[Task brief]:
Please answer these short questions from the text on the Constitution and Federalist 1.
(a) Who offered an assessment of the stakes in Federalist 1?
(b) Which two sources of strength does the text say we have that the Americans Hamilton was addressing did not possess?
(c) Where does the writer offer some thoughts about what the broader constitutionalism might involve?

[Selected text]:
□ □ □ □ □ □ □

It’s a mess. But it’s not our first mess, and it should lead us to contemplate the extraordinary achievement that we are now charged with preserving and perpetuating. In Federalist 1, as he prepared his readers for the coming debate about ratification of the Constitution, Alexander Hamilton offered this assessment of the stakes:
It has been frequently remarked that it seems to have been reserved to the people of this country, by their conduct and example, to decide the important question, whether societies of men are really capable or not of establishing good government from reflection and choice, or whether they are forever destined to depend for their political constitutions on accident and force.
That was not a one-time test. We face it still. But we do have some sources of strength that the Americans that Hamilton was addressing did not possess. We have the legacy they have bequeathed to us, and the common national experience that since that time has forged us into the society we are. That experience and that legacy are themselves part of our constitution as a society, and they compel us to consider our written Constitution as more than just a legal code, and more than just an arrangement of authorities.
On the NRO homepage today, I offer some thoughts about what that broader constitutionalism might involve—and what our constitution really is. This year, even more than usual, it’s imperative that we consider it in full, and think through our republican obligations so that we might come to deserve the unearned grace that is ours by virtue of the glorious fact that we all get to be Americans together.

□ □ □ □ □ □ □

[Given information]:
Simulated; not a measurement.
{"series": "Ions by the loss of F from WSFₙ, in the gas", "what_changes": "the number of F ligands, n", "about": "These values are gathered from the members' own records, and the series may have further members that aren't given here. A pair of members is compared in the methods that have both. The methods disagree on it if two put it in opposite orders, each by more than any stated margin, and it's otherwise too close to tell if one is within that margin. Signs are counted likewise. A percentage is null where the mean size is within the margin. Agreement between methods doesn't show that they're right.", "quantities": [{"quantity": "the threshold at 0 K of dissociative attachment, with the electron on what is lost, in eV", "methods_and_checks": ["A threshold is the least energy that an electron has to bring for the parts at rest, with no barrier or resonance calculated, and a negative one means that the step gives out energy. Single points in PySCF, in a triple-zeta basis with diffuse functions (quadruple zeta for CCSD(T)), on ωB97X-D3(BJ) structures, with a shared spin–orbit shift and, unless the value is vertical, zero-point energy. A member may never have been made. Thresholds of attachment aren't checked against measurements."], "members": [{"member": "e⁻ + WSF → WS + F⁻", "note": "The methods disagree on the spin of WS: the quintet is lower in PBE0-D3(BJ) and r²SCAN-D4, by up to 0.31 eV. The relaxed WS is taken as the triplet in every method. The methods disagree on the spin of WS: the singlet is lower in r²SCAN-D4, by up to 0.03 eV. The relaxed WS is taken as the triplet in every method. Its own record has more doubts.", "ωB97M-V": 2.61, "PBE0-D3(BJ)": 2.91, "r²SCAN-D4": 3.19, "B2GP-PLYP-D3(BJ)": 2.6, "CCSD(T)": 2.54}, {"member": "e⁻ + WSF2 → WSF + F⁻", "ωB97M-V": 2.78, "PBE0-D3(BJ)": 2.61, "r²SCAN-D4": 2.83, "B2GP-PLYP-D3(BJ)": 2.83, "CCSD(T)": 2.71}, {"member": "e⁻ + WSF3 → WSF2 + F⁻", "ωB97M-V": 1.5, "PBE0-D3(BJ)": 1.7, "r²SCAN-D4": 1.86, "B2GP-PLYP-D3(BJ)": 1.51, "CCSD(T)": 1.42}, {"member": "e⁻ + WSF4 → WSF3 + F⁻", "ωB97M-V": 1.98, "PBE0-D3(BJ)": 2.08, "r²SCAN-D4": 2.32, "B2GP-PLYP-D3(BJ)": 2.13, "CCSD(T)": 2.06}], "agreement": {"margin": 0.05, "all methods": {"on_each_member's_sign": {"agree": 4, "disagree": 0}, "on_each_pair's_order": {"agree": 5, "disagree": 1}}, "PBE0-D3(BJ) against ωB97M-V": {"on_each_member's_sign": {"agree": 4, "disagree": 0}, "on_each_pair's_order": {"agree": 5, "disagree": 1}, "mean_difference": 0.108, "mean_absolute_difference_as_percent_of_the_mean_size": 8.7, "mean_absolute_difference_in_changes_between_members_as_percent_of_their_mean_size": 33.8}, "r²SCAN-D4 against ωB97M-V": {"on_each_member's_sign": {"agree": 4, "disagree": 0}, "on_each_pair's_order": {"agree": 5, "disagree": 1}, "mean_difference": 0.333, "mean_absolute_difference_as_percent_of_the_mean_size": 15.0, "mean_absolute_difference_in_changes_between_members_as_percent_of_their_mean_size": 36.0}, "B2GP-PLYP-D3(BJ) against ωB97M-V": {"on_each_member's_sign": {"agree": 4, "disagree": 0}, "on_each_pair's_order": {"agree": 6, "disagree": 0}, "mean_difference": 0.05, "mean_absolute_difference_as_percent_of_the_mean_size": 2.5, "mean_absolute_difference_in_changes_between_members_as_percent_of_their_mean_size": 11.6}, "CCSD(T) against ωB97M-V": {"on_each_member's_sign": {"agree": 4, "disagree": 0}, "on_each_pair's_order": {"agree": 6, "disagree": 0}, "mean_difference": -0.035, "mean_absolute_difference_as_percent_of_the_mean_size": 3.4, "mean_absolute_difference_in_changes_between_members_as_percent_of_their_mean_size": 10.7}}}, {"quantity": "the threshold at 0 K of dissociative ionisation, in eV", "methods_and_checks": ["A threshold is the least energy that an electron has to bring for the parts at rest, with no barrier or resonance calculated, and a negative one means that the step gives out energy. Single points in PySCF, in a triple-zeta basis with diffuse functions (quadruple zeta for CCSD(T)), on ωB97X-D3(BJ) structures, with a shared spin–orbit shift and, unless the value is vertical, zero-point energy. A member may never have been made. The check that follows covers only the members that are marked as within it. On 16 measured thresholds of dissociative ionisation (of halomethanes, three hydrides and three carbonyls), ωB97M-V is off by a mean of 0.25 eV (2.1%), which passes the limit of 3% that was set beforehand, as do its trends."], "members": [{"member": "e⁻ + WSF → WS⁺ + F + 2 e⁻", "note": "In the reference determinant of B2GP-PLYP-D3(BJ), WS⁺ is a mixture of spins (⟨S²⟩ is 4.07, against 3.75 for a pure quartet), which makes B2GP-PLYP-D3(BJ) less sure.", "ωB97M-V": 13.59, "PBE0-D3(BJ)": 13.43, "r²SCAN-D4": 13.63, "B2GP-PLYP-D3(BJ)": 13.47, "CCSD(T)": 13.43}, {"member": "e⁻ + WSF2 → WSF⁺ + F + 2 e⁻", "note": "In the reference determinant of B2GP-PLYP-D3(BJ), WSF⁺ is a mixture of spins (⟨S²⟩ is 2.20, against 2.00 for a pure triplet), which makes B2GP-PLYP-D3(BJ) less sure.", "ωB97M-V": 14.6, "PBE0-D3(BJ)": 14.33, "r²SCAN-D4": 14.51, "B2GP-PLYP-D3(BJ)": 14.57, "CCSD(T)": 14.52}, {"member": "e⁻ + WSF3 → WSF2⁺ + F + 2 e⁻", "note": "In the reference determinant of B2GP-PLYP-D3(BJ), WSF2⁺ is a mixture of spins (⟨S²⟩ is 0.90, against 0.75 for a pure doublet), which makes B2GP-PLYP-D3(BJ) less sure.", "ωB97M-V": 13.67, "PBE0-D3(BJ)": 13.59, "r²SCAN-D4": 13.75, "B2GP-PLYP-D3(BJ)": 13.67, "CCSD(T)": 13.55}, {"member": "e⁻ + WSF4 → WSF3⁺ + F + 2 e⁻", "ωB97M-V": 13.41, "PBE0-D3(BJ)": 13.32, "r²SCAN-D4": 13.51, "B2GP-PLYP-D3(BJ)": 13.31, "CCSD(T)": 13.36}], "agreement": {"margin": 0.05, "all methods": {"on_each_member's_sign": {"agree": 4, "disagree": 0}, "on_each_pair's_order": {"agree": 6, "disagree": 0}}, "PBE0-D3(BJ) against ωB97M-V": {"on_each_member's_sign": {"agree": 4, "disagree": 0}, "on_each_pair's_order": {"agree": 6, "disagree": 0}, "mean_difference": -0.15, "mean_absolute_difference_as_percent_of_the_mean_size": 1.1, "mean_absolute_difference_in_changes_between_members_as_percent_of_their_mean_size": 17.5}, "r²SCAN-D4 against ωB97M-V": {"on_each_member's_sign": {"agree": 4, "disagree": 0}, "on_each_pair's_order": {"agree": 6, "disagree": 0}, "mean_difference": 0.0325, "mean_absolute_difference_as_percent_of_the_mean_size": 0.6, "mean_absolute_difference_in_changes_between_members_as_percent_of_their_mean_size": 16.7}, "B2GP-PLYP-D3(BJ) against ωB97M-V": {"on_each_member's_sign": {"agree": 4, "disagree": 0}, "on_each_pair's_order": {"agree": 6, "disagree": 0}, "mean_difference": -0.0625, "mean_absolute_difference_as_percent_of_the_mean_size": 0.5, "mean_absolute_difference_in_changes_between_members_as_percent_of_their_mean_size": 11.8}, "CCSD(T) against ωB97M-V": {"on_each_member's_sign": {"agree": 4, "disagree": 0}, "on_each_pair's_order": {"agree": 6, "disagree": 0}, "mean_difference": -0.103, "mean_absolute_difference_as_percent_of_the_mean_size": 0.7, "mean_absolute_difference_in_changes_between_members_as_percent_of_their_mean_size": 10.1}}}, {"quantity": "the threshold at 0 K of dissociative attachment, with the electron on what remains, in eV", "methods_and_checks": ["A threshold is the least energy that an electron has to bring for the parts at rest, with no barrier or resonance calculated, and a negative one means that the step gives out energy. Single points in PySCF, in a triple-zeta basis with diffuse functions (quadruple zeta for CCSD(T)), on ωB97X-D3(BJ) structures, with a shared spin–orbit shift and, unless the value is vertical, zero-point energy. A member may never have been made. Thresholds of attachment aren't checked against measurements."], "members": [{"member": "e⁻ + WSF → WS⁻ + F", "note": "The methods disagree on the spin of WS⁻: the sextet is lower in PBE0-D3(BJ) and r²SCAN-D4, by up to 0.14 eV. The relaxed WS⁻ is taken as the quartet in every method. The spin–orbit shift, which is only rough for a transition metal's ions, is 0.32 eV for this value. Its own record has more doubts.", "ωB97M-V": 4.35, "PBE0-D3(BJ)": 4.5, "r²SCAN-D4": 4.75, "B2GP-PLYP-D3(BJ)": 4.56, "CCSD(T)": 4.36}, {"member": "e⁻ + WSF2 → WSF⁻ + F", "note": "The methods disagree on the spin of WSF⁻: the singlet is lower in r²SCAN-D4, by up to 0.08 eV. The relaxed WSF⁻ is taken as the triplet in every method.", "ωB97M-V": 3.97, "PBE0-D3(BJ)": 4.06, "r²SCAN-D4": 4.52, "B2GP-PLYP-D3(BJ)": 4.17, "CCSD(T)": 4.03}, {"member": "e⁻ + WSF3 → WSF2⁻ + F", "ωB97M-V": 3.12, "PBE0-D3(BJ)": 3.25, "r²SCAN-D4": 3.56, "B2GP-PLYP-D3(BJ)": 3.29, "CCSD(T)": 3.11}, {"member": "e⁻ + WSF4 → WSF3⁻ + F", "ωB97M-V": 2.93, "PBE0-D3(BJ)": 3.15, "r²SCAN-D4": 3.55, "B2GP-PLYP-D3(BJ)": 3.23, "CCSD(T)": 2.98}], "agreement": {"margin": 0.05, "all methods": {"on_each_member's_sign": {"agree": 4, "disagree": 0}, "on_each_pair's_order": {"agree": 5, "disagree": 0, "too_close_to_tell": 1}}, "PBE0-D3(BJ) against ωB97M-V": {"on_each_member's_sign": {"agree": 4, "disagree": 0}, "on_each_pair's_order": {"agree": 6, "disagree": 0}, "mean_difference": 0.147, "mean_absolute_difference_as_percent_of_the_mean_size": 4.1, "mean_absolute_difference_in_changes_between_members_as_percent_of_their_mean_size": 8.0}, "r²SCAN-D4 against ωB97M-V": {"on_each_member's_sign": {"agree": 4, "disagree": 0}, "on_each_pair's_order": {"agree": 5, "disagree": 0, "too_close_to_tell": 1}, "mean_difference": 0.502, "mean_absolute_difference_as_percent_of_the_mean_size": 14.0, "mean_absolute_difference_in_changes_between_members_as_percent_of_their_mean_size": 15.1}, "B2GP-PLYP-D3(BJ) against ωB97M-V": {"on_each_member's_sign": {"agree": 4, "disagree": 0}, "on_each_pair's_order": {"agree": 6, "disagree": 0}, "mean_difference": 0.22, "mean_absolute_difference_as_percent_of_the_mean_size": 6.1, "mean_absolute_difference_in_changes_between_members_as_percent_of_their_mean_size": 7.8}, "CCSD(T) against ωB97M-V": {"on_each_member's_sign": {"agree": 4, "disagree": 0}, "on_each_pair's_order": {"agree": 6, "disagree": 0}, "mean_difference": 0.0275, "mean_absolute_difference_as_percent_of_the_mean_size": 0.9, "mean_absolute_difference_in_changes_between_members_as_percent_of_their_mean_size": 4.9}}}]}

□ □ □ □ □ □ □

[Written solution]:
(a) Alexander Hamilton.
(b) The legacy they have bequeathed to us, and the common national experience that since that time has forged us into the society we are.
(c) On the NRO homepage.